I've considered asking if I could work weekends at my career job. It would be quiet on Saturday and Sunday. I could get a lot of work done without tickets and support calls coming in all day long. But then, who would handle the tickets and support calls if I'm not there?

What a pipe dream... To have a middle of the week "weekend" again would be so grand!


I am self-employed and schedule Mondays off for this reason. Everyone works Mondays. Not me. Plenty of time to get everything done in my personal life and running errands easily.


> Now I go after work and wait in the "express" lane with my under 20 items for upwards of half an hour.

wow, sounds like there's some space for competition in your country's supermarkets!


The line for Trader Joe's in Union Square NY always amazes me—it often has lines just to get inside the store. https://www.google.com/search?q=trader+joe%27s+14th+st+line&...


Are there no other decent supermarkets around? I certainly wouldn't stand in a line for the supermarket on a regular basis no matter how good they are.

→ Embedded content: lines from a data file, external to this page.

Relaxed structures from a DFT study of CH2C(CH2)NH adsorbed on Al-terminated θ-CuAl2(001)

They can include metastable forms and reference structures, such as a clean host or a free molecule. Learned potentials proposed many of the starting structures, and made any amorphous part.

A slab (Al64C3Cu24H5N), relaxed in rev-vdW-DF2 with the first 48 atoms held:
97
Lattice="12.0884 0 0 0 12.0884 0 0 0 22.5" pbc="T T F"
Al 3.979 0.957 6
Al 10.023 0.957 6
Al 0.957 2.065 6
Al 7.001 2.065 6
Al 5.088 3.979 6
Al 11.132 3.979 6
Al 2.065 5.088 6
Al 8.11 5.088 6
Al 3.979 7.001 6
Al 10.023 7.001 6
Al 0.957 8.11 6
Al 7.001 8.11 6
Al 5.088 10.023 6
Al 11.132 10.023 6
Al 2.065 11.132 6
Al 8.11 11.132 6
Cu 0 0 7.218
Cu 6.044 0 7.218
Cu 3.022 3.022 7.218
Cu 9.066 3.022 7.218
Cu 0 6.044 7.218
Cu 6.044 6.044 7.218
Cu 3.022 9.066 7.218
Cu 9.066 9.066 7.218
Al 2.065 0.957 8.435
Al 8.11 0.957 8.435
Al 5.088 2.065 8.435
Al 11.132 2.065 8.435
Al 0.957 3.979 8.435
Al 7.001 3.979 8.435
Al 3.979 5.088 8.435
Al 10.023 5.088 8.435
Al 2.065 7.001 8.435
Al 8.11 7.001 8.435
Al 5.088 8.11 8.435
Al 11.132 8.11 8.435
Al 0.957 10.023 8.435
Al 7.001 10.023 8.435
Al 3.979 11.132 8.435
Al 10.023 11.132 8.435
Cu 0 0 9.653
Cu 6.044 0 9.653
Cu 3.022 3.022 9.653
Cu 9.066 3.022 9.653
Cu 0 6.044 9.653
Cu 6.044 6.044 9.653
Cu 3.022 9.066 9.653
Cu 9.066 9.066 9.653
Al 3.942 0.956 10.812
Al 10.044 0.984 10.813
Al 6.988 2.079 10.797
Al 5.093 3.956 10.8
Al 2.049 5.077 10.782
Al 8.117 5.092 10.815
Al 3.954 6.986 10.811
Al 10.017 6.992 10.816
Al 0.943 8.129 10.797
Al 6.973 8.136 10.803
Al 11.155 10.023 10.798
Al 2.058 11.16 10.812
Al 8.128 11.162 10.801
Al 0.954 2.071 10.921
Al 11.173 3.943 10.856
Al 5.079 10.027 10.851
Cu 2.997 3.026 12.138
Cu 0.009 6.03 12.137
Cu 6.045 6.047 12.104
Cu 3.035 9.092 12.121
Cu 9.063 9.053 12.099
Cu 6.007 12.067 12.113
Cu 12.068 0.049 12.16
Cu 9.097 3.008 12.152
Al 9.901 5.198 13.023
Al 8.027 0.9 13.087
Al 5.103 2.065 13.103
Al 6.954 3.943 13.091
Al 4.037 5.125 13.098
Al 2.119 7.048 13.078
Al 8.067 7.036 13.133
Al 5.131 8.141 13.101
Al 11.184 8.177 13.083
Al 0.965 10.04 13.123
Al 6.981 9.989 13.102
Al 9.954 11.071 13.076
Al 3.811 11.29 13.057
Al 1.964 1.057 13.374
Al 1.429 4.427 13.402
Al 10.618 1.572 13.5
N 0.533 3.857 14.965
H 11.747 4.385 15.075
C 1.523 1.689 15.321
C 0.377 2.56 15.318
C 11.126 2.022 15.464
H 2.454 2.19 15.614
H 10.373 2.761 15.774
H 1.363 0.758 15.879
H 11.06 1.1 16.053

A slab (Al64C3Cu24H5N), relaxed in rev-vdW-DF2 with the first 48 atoms held:
97
Lattice="12.0884 0 0 0 12.0884 0 0 0 22.5" pbc="T T F"
Al 3.979 0.957 6
Al 10.023 0.957 6
Al 0.957 2.065 6
Al 7.001 2.065 6
Al 5.088 3.979 6
Al 11.132 3.979 6
Al 2.065 5.088 6
Al 8.11 5.088 6
Al 3.979 7.001 6
Al 10.023 7.001 6
Al 0.957 8.11 6
Al 7.001 8.11 6
Al 5.088 10.023 6
Al 11.132 10.023 6
Al 2.065 11.132 6
Al 8.11 11.132 6
Cu 0 0 7.218
Cu 6.044 0 7.218
Cu 3.022 3.022 7.218
Cu 9.066 3.022 7.218
Cu 0 6.044 7.218
Cu 6.044 6.044 7.218
Cu 3.022 9.066 7.218
Cu 9.066 9.066 7.218
Al 2.065 0.957 8.435
Al 8.11 0.957 8.435
Al 5.088 2.065 8.435
Al 11.132 2.065 8.435
Al 0.957 3.979 8.435
Al 7.001 3.979 8.435
Al 3.979 5.088 8.435
Al 10.023 5.088 8.435
Al 2.065 7.001 8.435
Al 8.11 7.001 8.435
Al 5.088 8.11 8.435
Al 11.132 8.11 8.435
Al 0.957 10.023 8.435
Al 7.001 10.023 8.435
Al 3.979 11.132 8.435
Al 10.023 11.132 8.435
Cu 0 0 9.653
Cu 6.044 0 9.653
Cu 3.022 3.022 9.653
Cu 9.066 3.022 9.653
Cu 0 6.044 9.653
Cu 6.044 6.044 9.653
Cu 3.022 9.066 9.653
Cu 9.066 9.066 9.653
Al 3.958 0.952 10.805
Al 10.019 0.964 10.835
Al 0.946 2.087 10.8
Al 6.99 2.089 10.812
Al 5.091 3.978 10.778
Al 11.165 3.983 10.83
Al 8.125 5.103 10.801
Al 10.02 6.981 10.804
Al 0.977 8.093 10.802
Al 6.987 8.129 10.813
Al 5.093 10.025 10.826
Al 11.16 10.006 10.801
Al 2.075 11.154 10.797
Al 8.129 11.157 10.807
Al 3.931 6.96 10.867
Al 2.064 5.085 10.96
Cu 6.04 0.013 12.113
Cu 12.063 0.024 12.106
Cu 3.017 3.026 12.127
Cu 9.071 3.024 12.119
Cu 6.037 6.07 12.116
Cu 3.027 9.083 12.131
Cu 9.065 9.072 12.108
Cu 0.05 6.041 12.172
Al 8.133 0.93 13.103
Al 2.031 0.97 13.134
Al 5.141 2.092 13.068
Al 11.225 2.181 13.066
Al 6.997 3.971 13.086
Al 9.997 5.111 13.097
Al 8.149 6.979 13.096
Al 5.172 8.214 13.058
Al 11.117 8.173 13.063
Al 0.919 10.107 13.094
Al 7.017 10.051 13.121
Al 3.923 11.224 13.089
Al 9.981 11.165 13.096
Al 4.19 4.906 13.205
Al 1.06 3.911 13.405
Al 1.681 7.503 13.434
N 1.321 4.719 15.146
C 3.688 5.177 15.18
C 2.311 5.613 15.338
H 0.412 5.143 15.374
C 2.002 7.018 15.45
H 3.844 4.161 15.569
H 4.415 5.881 15.604
H 1.018 7.238 15.887
H 2.792 7.657 15.862

A slab (Al64C3Cu24H5N), relaxed in rev-vdW-DF2 with the first 48 atoms held:
97
Lattice="12.0884 0 0 0 12.0884 0 0 0 22.5" pbc="T T F"
Al 3.979 0.957 6
Al 10.023 0.957 6
Al 0.957 2.065 6
Al 7.001 2.065 6
Al 5.088 3.979 6
Al 11.132 3.979 6
Al 2.065 5.088 6
Al 8.11 5.088 6
Al 3.979 7.001 6
Al 10.023 7.001 6
Al 0.957 8.11 6
Al 7.001 8.11 6
Al 5.088 10.023 6
Al 11.132 10.023 6
Al 2.065 11.132 6
Al 8.11 11.132 6
Cu 0 0 7.218
Cu 6.044 0 7.218
Cu 3.022 3.022 7.218
Cu 9.066 3.022 7.218
Cu 0 6.044 7.218
Cu 6.044 6.044 7.218
Cu 3.022 9.066 7.218
Cu 9.066 9.066 7.218
Al 2.065 0.957 8.435
Al 8.11 0.957 8.435
Al 5.088 2.065 8.435
Al 11.132 2.065 8.435
Al 0.957 3.979 8.435
Al 7.001 3.979 8.435
Al 3.979 5.088 8.435
Al 10.023 5.088 8.435
Al 2.065 7.001 8.435
Al 8.11 7.001 8.435
Al 5.088 8.11 8.435
Al 11.132 8.11 8.435
Al 0.957 10.023 8.435
Al 7.001 10.023 8.435
Al 3.979 11.132 8.435
Al 10.023 11.132 8.435
Cu 0 0 9.653
Cu 6.044 0 9.653
Cu 3.022 3.022 9.653
Cu 9.066 3.022 9.653
Cu 0 6.044 9.653
Cu 6.044 6.044 9.653
Cu 3.022 9.066 9.653
Cu 9.066 9.066 9.653
Al 5.168 3.901 10.723
Al 3.977 0.947 10.819
Al 7.04 2.02 10.84
Al 0.955 2.114 10.792
Al 11.153 4.001 10.812
Al 8.145 5.092 10.8
Al 3.964 7.003 10.841
Al 10.011 6.994 10.807
Al 0.936 8.13 10.772
Al 6.963 8.113 10.779
Al 5.065 10.002 10.8
Al 11.119 10.037 10.8
Al 2.079 11.159 10.799
Al 10.015 0.962 10.851
Al 2.053 5.114 10.873
Al 8.1 11.137 10.865
Cu 12.063 0.092 12.115
Cu 3.03 3.039 12.119
Cu 9.116 3.015 12.142
Cu 6.088 6.032 12.066
Cu 8.952 9.09 12.137
Cu 0.023 6.08 12.171
Cu 2.998 9.041 12.154
Cu 6.041 12.02 12.163
Al 4.017 5.094 12.874
Al 8.143 0.918 13.149
Al 2.065 0.984 13.124
Al 5.139 2.076 13.096
Al 11.37 2.327 13.065
Al 7.002 3.933 13.078
Al 10.011 5.116 13.126
Al 8.124 6.96 13.112
Al 11.016 8.233 13.063
Al 6.652 9.701 13.077
Al 0.87 10.157 13.071
Al 3.9 11.182 13.101
Al 9.999 11.16 13.132
Al 1.504 7.577 13.413
Al 4.784 7.75 13.434
Al 1.167 4.188 13.452
N 3.992 6.128 14.598
H 4.719 5.626 15.129
C 2.719 6.01 15.246
C 2.125 4.725 15.391
C 1.988 7.219 15.413
H 2.816 3.875 15.454
H 2.585 8.105 15.662
H 1.051 7.136 15.972
H 1.298 4.671 16.108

Its in the middle of Manhattan, so there are grocery stores everywhere - Trader Joe's is just a chain with a particularly strong cult following, and there are fewer of their stores in Manhattan compared to a lot of their competitors.

(I like Trader Joes well enough, but even when I lived very near to that specific store I'd make a conscious effort to avoid it. Proximity to New York University's dorms seems to do it no favors on the already very busy 14th St corridor.)


> I used to go out on a Tuesday night, because that was my weekend. Two for Tuesday everywhere! Happy hour, all the time. Fast service. Hot food. Now, I have to make reservations in advance to wait 20 minutes for a waiter, because the restaurant is short staffed. God help you if you forget the reservations, or the place doesn't take them. You'll easily wait an hour for a table on a Friday night.

Why not still go out on Tuesdays?

My favorite bar has their cheap well night on Wednesdays, so Wednesday is my night for going out for drinks. That it's in the middle of the week is irrelevant.


This so does not apply to people with small kids.


As the father of a 2yo... You are correct sir.